§ **SOURCE DOCUMENT**:
***

I don't have any strong views, so just to highlight possible issues:
* Based on different issues I've seen there is a substantial amount of
users which depend on system wide Python installations. As far as I
am aware neither Py4j nor cloudpickle are present in the standard
system repositories in Debian or Red Hat derivatives.
* Assuming that Spark is committed to supporting Python 2 beyond its
end of life we have to be sure that any external dependency has the
same policy.
* Py4j is missing from default Anaconda channel. Not a big issue, just
a small annoyance.
* External dependencies with pinned versions add some overhead to the
development across versions (effectively we may need a separate env
for each major Spark release). I've seen small inconsistencies in
PySpark behavior with different Py4j versions so it is not
completely hypothetical.
* Adding possible version conflicts. It is probably not a big risk but
something to consider (for example in combination Blaze + Dask +
PySpark).
* Adding another party user has to trust.
On 02/14/2017 12:22 AM, Holden Karau wrote:
> It's a good question. Py4J seems to have been updated 5 times in 2016
> and is a bit involved (from a review point of view verifying the zip
> file contents is somewhat tedious).
>
> cloudpickle is a bit difficult to tell since we can have changes to
> cloudpickle which aren't correctly tagged as backporting changes from
> the fork (and this can take awhile to review since we don't always
> catch them right away as being backports).
>
> Another difficulty with looking at backports is that since our review
> process for PySpark has historically been on the slow side, changes
> benefiting systems like dask or IPython parallel were not backported
> to Spark unless they caused serious errors.
>
> I think the key benefits are better test coverage of the forked
> version of cloudpickle, using a more standardized packaging of
> dependencies, simpler updates of dependencies reduces friction to
> gaining benefits from other related projects work - Python
> serialization really isn't our secret sauce.
>
> If I'm missing any substantial benefits or costs I'd love to know :)
>
> On Mon, Feb 13, 2017 at 3:03 PM, Reynold Xin <[email protected]
> <mailto:[email protected]>> wrote:
>
> With any dependency update (or refactoring of existing code), I
> always ask this question: what's the benefit? In this case it
> looks like the benefit is to reduce efforts in backports. Do you
> know how often we needed to do those?

***

§ **WORK INSTRUCTIONS**:
According to the email thread about PySpark's external dependencies, which package is missing from the default Anaconda channel?

§ **DATASET CONTENT**:

***

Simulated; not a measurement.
{"formula": "K4BeP2", "space_group": "R-3m", "property": "point defect", "of": {"defect": "Be vacancy"}, "method": {"name": "HSE06 supercell at one k-point, with the atoms held where r²SCAN+rVV10 left them after a search in PBEsol, and corrected for its size", "program": "VASP 6.6.1, with our DFT code for the band gap and the permittivities, and pydefect 0.10.1 for the correction"}, "notes": ["Charges from +2 to −2 were calculated, in a supercell of 56 atoms whose images lie 11.1 Å apart. There, at one mean-value k-point, away from Γ, VASP relaxed 20 defect structures with PBEsol, and then, with r²SCAN+rVV10, the best at each charge that the defect held. A relaxation stops, often at its first step in the second functional, once it is predicted to gain under 4 meV more in the first or 8 meV in the second, and that gain is counted. One that runs out of steps may have up to 50 meV left. The size correction (after Kumagai and Oba) uses a static permittivity of 6.4 to 10.0 by axis.", "Each charge's spin was chosen at a k-point that splits degenerate levels, and in PBEsol unless another came close there, so a higher one may be the true one.", "The remaining notes are on the crystal's structure and ground state.", "The gap in r²SCAN+rVV10 is typically 20 to 30% too narrow, by our tests."], "caution": "Some of these results are doubtful; see the notes after them.", "values": {"host_band_gap_eV": 1.89, "stable_charges": [2, 1, 0], "transition_levels": [{"charges": "+2/+1", "above_valence_band_eV": 0.19, "below_conduction_band_eV": 1.7}, {"charges": "+1/0", "above_valence_band_eV": 1.08, "below_conduction_band_eV": 0.8}]}, "structure": {"cell": {"a": 5.529, "c": 25.056}, "sites": [["K", "6c", 0, 0, 0.2085], ["K", "6c", 0, 0, 0.3761], ["Be", "3a", 0, 0, 0], ["P", "6c", 0, 0, 0.0791]], "relaxed_in": "r²SCAN+rVV10", "starting_structure": "a measured one from the Crystallography Open Database"}, "ground_state": {"method": "r²SCAN+rVV10", "program": "our DFT code", "energy_above_hull_meV_per_atom": 0, "magnetic_order": "none"}, "notes_on_the_results": {"notes": ["VASP then ran HSE06 on five of the defect's structures and on the perfect cell, with the atoms held. Those are the states that were stable in r²SCAN or might become so, and the hybrid hasn't tested any other charge. The valence-band top is the perfect cell's highest level, moved by r²SCAN's step from its k-point to the true top, and the gap of 1.9 eV is HSE06's by our DFT code.", "As the Fermi level rises through the gap, the defect's charge goes from +2 to +1, then 0. (+2/+1) lies 0.19 eV above the valence-band top and 1.70 eV below the conduction-band bottom. (+1/0) lies 1.08 eV above the valence-band top and 0.80 eV below the conduction-band bottom. No negative state was found to be stable in the gap (though the crossing (0/−1) lies only 0.23 eV inside the conduction band).", "Counting from the valence-band top, the study from r²SCAN+rVV10's energies, in the same gap, has (+2/+1) at 0.10 eV; (+1/0) at 1.00 eV.", "At a charge of 0, its 2 nearest P (at first 1.98 Å away) move about 0.8 Å inwards, and two P have formed a bond of 2.40 Å. At a charge of +1, with one unpaired electron and 77% of the atoms' spin on two P, its 2 nearest P (at first 1.98 Å away) move about 0.9 Å inwards, and two P have formed a bond of 2.20 Å. At a charge of +2, with two unpaired electrons and 82% of the atoms' spin on two P, its 2 nearest P (at first 1.98 Å away) move about 0.95 Å inwards, and two P have formed a bond of 2.08 Å.", "At a charge of 0 or above, the vacancy's holes can bond the anions around it in many ways. So further starting structures brought those anions together, or moved one towards the empty site. The most promising new structures, if any, were also relaxed in r²SCAN+rVV10, and count where it finds them clearly lower. A still lower one isn't ruled out. That near the valence-band top, and at so high a charge, (+2/+1) may not lie in the gap at all, given the error of the correction for the cell's size."], "on_the_method": {"known_error": "This sort of defect wasn't checked systematically, but donors' levels deeper than 0.1 eV were 0.3 eV from measured ones on average, and anion vacancies' 0.5 eV."}}, "run_times": {"this_property": ["Our DFT code, r²SCAN single point, 2 runs (7 atoms): 3 s (49 k-points) and 6 s (196 k-points) on 4 vCPUs (AMD EPYC).", "Our DFT code, r²SCAN single point with band energies, 2 runs (7 atoms, 49 k-points): 3 s (bands at 9 k-points) and 7 s (bands at 36 k-points) on 4 vCPUs (AMD EPYC).", "Our DFT code, HSE06 single point with band energies (7 atoms, 49 k-points, bands at 1 k-point): 20 s on 16 vCPUs (Intel Xeon).", "Our DFT code, r²SCAN single point with band energies (7 atoms, 108 k-points, bands at 4 k-points): 5 s on 4 vCPUs (Intel Xeon).", "Our DFT code, r²SCAN DFPT Γ-point phonons, permittivity and Born charges with their ground state (7 atoms, 108 k-points, further k-points of its own for the field's response): 24 s on 16 vCPUs (Intel Xeon).", "pydefect, finite-size charge corrections, 24 runs: 2 to 5 s each on 4 vCPUs, summing to 65 s.", "Its runs, timed or not, include those on the perfect crystal, and the semilocal search for the defect's structures."]}}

***

§ **TASK RESPONSE**:
Py4j is missing from the default Anaconda channel.